Using the message "How do I generate PSF ?" below, explain in one to three sentences why Jack will look over the Amber material first.

Extract »

# # # # #

[CP2K:619] Re: How do I generate PSF ?

Jack Shultz jackyg... at gmail.com
Tue Jan 22 02:34:10 UTC 2008


Axel,
I am still trying to figure out what to turn to for tutorials and
literature. Whether I should turn to Amber, GROMACs or QE tutorials. Got an
academic license for Amber which is on its way. You said Amber would be much
better to learn on than CP2K, so I will look over that material first. I
understand there is no exact correlation between what I learn in one
chemistry package to another...but just trying to figure out where to start
seems hard.

Jack

On Jan 21, 2008 10:42 AM, Axel <akoh... at gmail.com> wrote:

>
>
>
> On Jan 21, 2:06 pm, "Jack Shultz" <jackyg... at gmail.com> wrote:
> > My goal is to learn how to design a covalent bond-breaking reaction
> model.

# # # # #

Source data »
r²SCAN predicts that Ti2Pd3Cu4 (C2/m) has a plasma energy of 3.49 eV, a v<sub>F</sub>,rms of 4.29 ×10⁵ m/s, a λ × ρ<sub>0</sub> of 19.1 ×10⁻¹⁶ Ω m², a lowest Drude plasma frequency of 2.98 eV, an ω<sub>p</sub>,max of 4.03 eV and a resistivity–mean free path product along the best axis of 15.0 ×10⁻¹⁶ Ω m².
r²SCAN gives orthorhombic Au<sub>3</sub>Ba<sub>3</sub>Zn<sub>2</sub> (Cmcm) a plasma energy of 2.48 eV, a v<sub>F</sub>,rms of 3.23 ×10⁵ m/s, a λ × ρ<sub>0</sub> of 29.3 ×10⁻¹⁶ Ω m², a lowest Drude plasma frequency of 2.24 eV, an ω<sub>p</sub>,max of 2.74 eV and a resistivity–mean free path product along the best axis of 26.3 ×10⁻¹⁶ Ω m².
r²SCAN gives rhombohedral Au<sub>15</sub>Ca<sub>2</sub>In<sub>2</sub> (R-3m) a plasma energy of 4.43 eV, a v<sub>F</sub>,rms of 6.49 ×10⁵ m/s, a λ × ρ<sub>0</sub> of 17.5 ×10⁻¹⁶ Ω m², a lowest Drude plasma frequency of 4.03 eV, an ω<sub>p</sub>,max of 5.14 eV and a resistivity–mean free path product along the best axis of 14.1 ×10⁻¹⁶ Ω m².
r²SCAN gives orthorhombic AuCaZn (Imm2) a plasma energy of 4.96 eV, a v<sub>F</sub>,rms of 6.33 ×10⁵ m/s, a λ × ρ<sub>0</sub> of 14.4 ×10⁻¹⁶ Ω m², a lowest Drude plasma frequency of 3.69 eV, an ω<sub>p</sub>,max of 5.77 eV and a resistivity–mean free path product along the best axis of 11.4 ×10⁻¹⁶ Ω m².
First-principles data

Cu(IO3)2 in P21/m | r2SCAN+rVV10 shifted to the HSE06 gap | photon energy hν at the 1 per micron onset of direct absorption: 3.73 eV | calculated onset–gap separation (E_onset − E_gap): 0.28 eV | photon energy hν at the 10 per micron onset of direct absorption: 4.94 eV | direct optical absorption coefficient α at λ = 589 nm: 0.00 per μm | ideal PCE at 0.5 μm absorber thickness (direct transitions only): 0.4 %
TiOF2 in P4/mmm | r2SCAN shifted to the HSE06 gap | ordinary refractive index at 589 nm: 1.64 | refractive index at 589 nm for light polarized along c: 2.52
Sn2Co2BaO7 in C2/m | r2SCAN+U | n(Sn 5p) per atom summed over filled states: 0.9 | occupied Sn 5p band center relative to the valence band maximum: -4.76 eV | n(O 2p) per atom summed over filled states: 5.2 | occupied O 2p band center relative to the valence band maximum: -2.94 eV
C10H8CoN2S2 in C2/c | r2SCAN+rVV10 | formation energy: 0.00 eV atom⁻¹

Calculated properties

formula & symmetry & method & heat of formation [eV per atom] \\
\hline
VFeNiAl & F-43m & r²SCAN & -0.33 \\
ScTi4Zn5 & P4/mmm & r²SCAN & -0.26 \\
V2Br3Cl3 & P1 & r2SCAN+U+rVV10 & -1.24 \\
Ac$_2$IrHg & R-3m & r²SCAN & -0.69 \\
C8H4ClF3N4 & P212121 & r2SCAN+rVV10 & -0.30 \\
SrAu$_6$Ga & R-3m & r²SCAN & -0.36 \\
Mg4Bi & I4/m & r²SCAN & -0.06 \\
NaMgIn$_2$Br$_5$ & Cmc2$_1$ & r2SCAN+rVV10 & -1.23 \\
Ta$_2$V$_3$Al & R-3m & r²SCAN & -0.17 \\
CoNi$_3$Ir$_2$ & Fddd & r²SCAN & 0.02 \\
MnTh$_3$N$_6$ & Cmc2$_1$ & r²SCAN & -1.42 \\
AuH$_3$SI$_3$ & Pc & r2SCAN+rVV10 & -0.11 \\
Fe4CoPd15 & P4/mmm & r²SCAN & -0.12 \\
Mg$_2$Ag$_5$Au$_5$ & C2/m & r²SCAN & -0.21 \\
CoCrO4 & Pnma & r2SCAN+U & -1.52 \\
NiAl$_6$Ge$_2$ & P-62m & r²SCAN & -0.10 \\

# # # # #

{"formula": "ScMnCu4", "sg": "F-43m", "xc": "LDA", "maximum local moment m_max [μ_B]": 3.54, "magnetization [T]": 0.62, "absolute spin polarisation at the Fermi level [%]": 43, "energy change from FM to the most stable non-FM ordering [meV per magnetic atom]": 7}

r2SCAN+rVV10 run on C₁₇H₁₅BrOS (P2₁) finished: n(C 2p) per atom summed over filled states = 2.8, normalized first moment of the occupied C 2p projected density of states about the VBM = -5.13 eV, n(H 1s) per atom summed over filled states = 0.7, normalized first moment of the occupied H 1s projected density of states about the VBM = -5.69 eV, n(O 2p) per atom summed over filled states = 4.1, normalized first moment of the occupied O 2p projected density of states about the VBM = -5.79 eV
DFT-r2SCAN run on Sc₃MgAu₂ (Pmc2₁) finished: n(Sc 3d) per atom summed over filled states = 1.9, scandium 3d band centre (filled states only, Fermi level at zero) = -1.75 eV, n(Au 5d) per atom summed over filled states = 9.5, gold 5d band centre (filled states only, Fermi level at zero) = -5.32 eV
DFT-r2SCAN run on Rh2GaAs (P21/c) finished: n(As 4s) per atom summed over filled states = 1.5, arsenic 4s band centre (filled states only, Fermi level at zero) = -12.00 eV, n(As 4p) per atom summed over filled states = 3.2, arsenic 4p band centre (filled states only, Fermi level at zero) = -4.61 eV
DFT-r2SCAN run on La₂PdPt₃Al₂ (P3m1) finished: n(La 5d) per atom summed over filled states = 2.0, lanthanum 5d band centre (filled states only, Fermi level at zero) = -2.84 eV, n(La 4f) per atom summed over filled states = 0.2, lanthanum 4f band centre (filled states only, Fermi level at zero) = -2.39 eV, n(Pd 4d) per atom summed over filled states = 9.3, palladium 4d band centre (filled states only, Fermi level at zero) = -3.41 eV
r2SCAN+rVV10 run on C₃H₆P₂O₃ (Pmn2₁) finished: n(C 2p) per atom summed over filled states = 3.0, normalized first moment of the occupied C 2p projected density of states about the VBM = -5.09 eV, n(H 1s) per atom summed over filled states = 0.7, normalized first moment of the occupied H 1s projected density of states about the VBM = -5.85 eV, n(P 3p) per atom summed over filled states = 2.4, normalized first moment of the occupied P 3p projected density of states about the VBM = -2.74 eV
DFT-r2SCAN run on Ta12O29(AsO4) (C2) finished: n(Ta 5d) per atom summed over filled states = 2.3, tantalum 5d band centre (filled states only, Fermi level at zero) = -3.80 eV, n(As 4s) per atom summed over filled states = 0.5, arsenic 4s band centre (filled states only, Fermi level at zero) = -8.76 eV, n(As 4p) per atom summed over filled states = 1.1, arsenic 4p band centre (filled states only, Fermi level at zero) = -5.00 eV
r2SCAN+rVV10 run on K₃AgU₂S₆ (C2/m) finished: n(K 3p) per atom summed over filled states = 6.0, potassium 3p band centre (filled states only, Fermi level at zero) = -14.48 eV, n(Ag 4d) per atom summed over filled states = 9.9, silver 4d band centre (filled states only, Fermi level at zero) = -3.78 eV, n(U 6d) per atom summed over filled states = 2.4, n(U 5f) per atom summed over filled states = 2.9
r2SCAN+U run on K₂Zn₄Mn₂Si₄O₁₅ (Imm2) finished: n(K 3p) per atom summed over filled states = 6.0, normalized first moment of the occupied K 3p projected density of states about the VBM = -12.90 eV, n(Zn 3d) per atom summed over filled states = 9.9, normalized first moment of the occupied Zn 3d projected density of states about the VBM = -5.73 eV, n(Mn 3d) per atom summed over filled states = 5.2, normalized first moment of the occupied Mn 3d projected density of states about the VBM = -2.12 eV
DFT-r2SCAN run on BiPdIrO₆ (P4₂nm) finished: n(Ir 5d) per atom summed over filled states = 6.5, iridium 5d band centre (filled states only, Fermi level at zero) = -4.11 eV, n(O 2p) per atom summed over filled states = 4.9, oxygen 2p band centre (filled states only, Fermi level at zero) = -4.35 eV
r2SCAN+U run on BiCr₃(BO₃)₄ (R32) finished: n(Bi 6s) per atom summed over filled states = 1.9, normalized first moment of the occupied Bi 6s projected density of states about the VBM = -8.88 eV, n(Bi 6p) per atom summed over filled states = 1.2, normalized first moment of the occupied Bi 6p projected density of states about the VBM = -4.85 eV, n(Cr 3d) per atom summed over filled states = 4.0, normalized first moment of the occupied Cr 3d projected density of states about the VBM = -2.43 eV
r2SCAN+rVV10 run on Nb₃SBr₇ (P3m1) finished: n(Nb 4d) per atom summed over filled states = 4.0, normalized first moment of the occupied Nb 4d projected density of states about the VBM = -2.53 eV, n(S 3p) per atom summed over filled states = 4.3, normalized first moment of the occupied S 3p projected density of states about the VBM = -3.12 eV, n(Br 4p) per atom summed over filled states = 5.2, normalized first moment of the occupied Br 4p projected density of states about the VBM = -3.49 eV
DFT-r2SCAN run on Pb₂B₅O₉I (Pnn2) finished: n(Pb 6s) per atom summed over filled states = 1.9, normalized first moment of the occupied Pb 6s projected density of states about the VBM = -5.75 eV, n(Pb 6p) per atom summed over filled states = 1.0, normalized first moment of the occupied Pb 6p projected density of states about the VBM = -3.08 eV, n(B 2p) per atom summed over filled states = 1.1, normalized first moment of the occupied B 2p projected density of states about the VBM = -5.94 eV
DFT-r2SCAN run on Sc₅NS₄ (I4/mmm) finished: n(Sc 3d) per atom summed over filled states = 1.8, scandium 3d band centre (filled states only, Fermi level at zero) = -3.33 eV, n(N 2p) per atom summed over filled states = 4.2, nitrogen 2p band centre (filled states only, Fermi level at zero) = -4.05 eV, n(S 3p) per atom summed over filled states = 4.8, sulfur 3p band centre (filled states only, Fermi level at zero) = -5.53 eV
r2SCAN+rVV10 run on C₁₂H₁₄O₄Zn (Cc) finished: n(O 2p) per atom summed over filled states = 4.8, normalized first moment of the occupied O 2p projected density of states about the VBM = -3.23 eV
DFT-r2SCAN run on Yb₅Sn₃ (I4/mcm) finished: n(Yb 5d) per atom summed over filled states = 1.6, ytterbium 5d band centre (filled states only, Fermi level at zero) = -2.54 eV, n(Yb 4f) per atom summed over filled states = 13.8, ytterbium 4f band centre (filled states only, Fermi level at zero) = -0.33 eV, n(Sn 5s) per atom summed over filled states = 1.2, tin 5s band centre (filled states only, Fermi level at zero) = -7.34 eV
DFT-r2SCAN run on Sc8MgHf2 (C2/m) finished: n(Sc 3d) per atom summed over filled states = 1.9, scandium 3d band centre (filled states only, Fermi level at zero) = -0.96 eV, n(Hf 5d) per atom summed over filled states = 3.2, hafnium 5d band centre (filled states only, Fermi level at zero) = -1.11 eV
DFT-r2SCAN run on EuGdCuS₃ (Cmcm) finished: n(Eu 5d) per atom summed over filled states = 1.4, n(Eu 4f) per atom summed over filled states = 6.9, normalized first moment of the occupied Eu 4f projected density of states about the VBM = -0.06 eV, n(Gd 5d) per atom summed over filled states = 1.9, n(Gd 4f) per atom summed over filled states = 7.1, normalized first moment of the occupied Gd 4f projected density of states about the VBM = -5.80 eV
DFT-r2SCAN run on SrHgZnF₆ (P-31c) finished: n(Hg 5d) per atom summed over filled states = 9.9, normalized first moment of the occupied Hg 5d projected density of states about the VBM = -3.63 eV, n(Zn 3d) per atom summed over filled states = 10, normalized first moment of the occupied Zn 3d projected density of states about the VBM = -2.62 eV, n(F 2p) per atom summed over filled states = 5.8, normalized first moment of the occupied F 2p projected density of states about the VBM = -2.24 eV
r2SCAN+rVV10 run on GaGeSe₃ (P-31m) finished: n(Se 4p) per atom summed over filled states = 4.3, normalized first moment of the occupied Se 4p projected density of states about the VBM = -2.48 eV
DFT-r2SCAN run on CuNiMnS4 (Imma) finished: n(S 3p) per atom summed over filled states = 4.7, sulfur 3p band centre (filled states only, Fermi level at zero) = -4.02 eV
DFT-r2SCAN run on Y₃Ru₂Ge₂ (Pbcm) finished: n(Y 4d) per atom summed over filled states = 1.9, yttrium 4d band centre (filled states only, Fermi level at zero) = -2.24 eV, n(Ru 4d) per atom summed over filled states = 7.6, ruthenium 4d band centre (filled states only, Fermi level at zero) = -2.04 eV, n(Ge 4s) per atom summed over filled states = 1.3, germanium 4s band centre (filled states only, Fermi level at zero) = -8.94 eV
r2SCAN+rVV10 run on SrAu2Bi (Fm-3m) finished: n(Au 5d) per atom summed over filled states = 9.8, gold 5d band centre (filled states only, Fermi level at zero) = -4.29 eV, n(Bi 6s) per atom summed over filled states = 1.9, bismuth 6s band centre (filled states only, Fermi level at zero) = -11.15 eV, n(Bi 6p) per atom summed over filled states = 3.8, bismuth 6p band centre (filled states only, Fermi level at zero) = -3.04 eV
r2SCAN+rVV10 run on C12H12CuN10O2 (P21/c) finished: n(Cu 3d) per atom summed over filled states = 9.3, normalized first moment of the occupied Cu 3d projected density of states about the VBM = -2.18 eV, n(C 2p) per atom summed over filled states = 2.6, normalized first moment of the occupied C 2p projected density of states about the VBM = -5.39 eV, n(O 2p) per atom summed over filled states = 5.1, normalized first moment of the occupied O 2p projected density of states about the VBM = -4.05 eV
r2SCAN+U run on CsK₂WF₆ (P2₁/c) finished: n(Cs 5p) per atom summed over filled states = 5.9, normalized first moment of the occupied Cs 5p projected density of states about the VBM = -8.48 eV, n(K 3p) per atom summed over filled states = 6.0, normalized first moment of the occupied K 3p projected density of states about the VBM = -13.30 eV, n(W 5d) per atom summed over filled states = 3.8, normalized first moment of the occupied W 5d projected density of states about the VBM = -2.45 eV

# # # # #

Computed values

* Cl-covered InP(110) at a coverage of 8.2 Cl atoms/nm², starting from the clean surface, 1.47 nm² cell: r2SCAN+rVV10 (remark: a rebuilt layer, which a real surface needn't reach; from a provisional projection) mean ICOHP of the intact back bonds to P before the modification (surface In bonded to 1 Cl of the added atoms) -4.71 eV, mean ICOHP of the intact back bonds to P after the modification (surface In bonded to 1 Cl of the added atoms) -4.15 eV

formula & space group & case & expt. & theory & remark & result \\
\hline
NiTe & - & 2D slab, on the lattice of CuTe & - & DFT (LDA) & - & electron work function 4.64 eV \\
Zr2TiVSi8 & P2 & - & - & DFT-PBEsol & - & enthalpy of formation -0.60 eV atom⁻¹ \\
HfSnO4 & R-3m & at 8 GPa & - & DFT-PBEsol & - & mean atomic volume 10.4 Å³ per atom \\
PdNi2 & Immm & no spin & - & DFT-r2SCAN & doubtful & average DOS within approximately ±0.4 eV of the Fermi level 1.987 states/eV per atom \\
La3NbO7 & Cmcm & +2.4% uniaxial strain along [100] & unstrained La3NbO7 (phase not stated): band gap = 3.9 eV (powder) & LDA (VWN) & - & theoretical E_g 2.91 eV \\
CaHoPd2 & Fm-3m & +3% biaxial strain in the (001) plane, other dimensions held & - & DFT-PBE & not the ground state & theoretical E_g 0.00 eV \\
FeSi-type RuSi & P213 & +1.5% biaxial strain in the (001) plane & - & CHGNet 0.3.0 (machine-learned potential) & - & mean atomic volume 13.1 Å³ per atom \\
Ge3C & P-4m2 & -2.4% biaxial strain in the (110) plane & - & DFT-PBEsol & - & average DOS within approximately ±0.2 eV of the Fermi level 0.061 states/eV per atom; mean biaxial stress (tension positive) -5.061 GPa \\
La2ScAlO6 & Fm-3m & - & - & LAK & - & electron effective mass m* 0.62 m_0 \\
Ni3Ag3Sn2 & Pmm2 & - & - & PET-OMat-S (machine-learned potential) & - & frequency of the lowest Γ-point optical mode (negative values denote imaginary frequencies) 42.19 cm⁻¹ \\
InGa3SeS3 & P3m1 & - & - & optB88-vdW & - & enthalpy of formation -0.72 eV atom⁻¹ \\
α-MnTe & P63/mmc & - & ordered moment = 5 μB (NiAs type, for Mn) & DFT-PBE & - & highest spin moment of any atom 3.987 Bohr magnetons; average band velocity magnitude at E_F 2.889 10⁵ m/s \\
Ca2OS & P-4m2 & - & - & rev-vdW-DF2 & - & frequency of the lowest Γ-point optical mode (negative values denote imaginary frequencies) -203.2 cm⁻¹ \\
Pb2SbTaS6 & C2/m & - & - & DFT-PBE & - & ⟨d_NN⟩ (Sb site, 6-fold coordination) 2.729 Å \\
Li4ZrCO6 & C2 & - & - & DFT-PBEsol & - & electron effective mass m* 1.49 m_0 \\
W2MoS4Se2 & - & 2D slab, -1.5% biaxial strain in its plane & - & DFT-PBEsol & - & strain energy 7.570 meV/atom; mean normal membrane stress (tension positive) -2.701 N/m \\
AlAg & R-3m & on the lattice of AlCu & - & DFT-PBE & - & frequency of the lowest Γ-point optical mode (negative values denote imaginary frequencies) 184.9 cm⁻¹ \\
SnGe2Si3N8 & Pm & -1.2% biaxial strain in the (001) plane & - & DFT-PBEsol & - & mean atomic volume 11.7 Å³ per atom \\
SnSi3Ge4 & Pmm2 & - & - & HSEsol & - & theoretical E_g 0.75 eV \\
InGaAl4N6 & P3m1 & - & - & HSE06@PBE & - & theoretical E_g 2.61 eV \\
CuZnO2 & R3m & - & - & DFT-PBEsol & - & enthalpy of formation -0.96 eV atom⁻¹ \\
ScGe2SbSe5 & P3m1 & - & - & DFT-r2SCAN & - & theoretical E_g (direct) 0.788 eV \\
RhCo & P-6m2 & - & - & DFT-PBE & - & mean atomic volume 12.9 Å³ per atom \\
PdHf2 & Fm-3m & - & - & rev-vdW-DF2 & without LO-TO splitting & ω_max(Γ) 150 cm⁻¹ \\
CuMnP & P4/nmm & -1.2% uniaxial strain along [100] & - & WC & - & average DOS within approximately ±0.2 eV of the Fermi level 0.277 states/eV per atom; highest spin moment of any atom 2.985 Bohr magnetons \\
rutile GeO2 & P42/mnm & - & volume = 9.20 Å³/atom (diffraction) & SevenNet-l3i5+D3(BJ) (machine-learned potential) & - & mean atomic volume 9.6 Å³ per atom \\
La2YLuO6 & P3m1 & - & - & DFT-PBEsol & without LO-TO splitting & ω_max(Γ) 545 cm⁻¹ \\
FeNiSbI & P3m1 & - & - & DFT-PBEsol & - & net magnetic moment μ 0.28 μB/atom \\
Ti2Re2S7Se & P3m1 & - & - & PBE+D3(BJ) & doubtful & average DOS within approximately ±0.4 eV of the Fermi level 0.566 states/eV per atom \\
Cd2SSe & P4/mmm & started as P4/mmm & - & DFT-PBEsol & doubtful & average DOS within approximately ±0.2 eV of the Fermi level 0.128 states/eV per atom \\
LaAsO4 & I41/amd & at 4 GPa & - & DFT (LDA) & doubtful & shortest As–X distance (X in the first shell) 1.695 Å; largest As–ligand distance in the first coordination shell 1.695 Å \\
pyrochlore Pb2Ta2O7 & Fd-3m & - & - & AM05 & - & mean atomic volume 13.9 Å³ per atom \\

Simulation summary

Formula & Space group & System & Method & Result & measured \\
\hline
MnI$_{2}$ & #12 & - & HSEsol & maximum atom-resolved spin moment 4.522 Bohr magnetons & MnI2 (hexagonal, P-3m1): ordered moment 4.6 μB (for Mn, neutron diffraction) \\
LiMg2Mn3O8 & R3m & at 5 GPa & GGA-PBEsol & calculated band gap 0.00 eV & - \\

# # # # #

Solved exercise » Axel said that Amber would be much better to learn on than CP2K, so Jack will look over the Amber material first.